Victims of Epstein had filed a class action lawsuit against the bank last year. The bank offered a settlement of $290 million in that matter in June, which is pending a final fairness hearing. The bank did not acknowledge wrongdoing. (See our report here for the $87 million in legal fees under the settlement for the plaintiffs’ attorneys and the onerous terms for Epstein’s victims.) The second Epstein-related lawsuit against the bank, which is ongoing, was filed by the Attorney General of the U.S. Virgin Islands, where Epstein built a private island compound and engaged in sex trafficking of underage girls.
Given how much time and space media outlets in New York and London have devoted to spinning this tale about Staley (who is certainly not an innocent character by any means, but hardly the mastermind), thinking Americans must ask themselves, why is there now a total news blackouts when a new lawsuit has been filed against JPMorgan Chase with a highly credible bombshell theory of the case: that the same members of JPMorgan’s Board of Directors who brought its Chairman and CEO to power, Jamie Dimon, were also, verifiably, engaged in business with Jeffrey Epstein. (This is not the first time that a major scandal involving JPMorgan Chase has received a news blackout by mainstream media.)
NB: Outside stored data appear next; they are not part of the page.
Estimated by a model fitted to DFT

According to ML-r²SCAN+rVV10, fcc Ag(100) covered by orthorhombic RuB2(110) has a work of separation of 2.5 J/m².
According to ML-r²SCAN+rVV10, rhombohedral MgCN2(01-12) covered by rhombohedral Bi(01-12) (remark: this method failed a lab check: work of separation) has a work of separation of 0.3 J/m².
At the ML-r²SCAN+rVV10 level, hexagonal BN(0001) covered by tetragonal ZnGeAs2(110) shows a work of separation of 0.3 J/m².
According to ML-r²SCAN+rVV10, orthorhombic Ir2Si(010) covered by hexagonal Tc(0001) has a work of separation of 4.8 J/m².
According to ML-r²SCAN+rVV10, cubic LaNi2(100) covered by cubic ZrMo2(100) has a work of separation of 4.2 J/m².
According to ML-r²SCAN+rVV10, a Pb(001) coating on Nb2O5(111) (remark: this method failed a lab check: a work of adhesion's change between two substrates) has a work of separation of 0.4 J/m².
According to ML-r²SCAN+rVV10, L12 VRh3(100) covered by tetragonal FePt(101) has a work of separation of 4.8 J/m².
According to ML-r²SCAN+rVV10, Pmmn CrSBr(001) on I4/mmm Na2HgO2(001) has a work of separation of 0.2 J/m².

Estimated by a model fitted to DFT

Calculations on cubic ZrB12(110)/fcc Au(100) with ML-r2SCAN+rVV10 yield an ideal work of separation of 2.85 J m-2. With ML-r2SCAN+rVV10, we obtain for Fm-3m VH2(111) on R-3m Y2C(0001) an ideal work of separation of 2.41 J m-2. Calculations on zircon-type YVO4(110)/c-BN(110) with ML-r2SCAN+rVV10 yield an ideal work of separation of 1.35 J m-2. Calculations on tetragonal CuAlSe2(110)/orthorhombic SrHfO3(001) with ML-r2SCAN+rVV10 yield an ideal work of separation of 1.61 J m-2.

Estimated by a model fitted to DFT

When F(O)-Y(Mg) in periclase (MgO) is calculated with estimated DFT-HSE06, the binding energy of the complex for E_F = E_v + E_g/2 (positive if bound) is -0.57 eV.
When a defect pair of aluminum replacing yttrium and an interstitial vanadium atom in cubic Y2O3 (#206) is calculated with ML-DFT-HSE06, the binding energy of the complex for Al(Y)^{1+} + vanadium(i)^{3+} -> (Al(Y)–vanadium(i))^{4+} (positive if bound) is 0.35 eV.
When C(Al)-Sn(Al) in corundum (Al2O3) is calculated with surrogate DFT-HSE06, the binding energy of the complex for C(Al)^{1-} + Sn(Al)^{1+} -> (C(Al)–Sn(Al))^{0} (positive if bound) is 1.34 eV.
When C(O)-Ca(Si) in alpha-quartz SiO2 is calculated with ML-DFT-HSE06, the binding energy of the complex for C(O)^{0} + Ca(Si)^{1-} -> (C(O)–Ca(Si))^{1-} (positive if bound) is 2.65 eV.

This latest lawsuit brought by two pension funds that owned shares of JPMorgan Chase names both Dimon and Staley as defendants, as well as current and former members of JPMorgan Chase’s Board of Directors. It has been brought by a prominent class action law firm on behalf of shareholders of the bank. The lawsuit’s theory of the case is that specific members of the Board of JPMorgan Chase “put their heads in the sand” and ignored that the bank had become a cash conduit for Jeffrey Epstein’s child sex trafficking ring because they were hoping that their own business ties to Epstein “would go unnoticed.” (We might add an attendant thesis: that Dimon takes very good care of his Board in return for them taking very good care of him.)